In the material below, find each line that contains the word "structures" and copy it.

## Recorded information:
■ ■ ■ ■

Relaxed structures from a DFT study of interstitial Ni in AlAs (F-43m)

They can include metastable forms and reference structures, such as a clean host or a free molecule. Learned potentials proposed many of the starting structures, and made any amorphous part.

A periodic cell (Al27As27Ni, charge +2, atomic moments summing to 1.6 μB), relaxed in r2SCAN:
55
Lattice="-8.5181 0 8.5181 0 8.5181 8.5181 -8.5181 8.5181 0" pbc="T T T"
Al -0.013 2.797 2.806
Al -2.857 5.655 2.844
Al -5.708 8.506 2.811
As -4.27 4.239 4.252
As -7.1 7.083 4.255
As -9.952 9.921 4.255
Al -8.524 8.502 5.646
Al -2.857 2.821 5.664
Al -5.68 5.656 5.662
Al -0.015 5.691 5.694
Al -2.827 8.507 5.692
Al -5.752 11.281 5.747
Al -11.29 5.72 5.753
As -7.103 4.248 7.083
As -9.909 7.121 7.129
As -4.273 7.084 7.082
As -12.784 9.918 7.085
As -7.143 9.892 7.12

■ ■ ■ ■

## The answer:
Relaxed structures from a DFT study of interstitial Ni in AlAs (F-43m)
They can include metastable forms and reference structures, such as a clean host or a free molecule. Learned potentials proposed many of the starting structures, and made any amorphous part.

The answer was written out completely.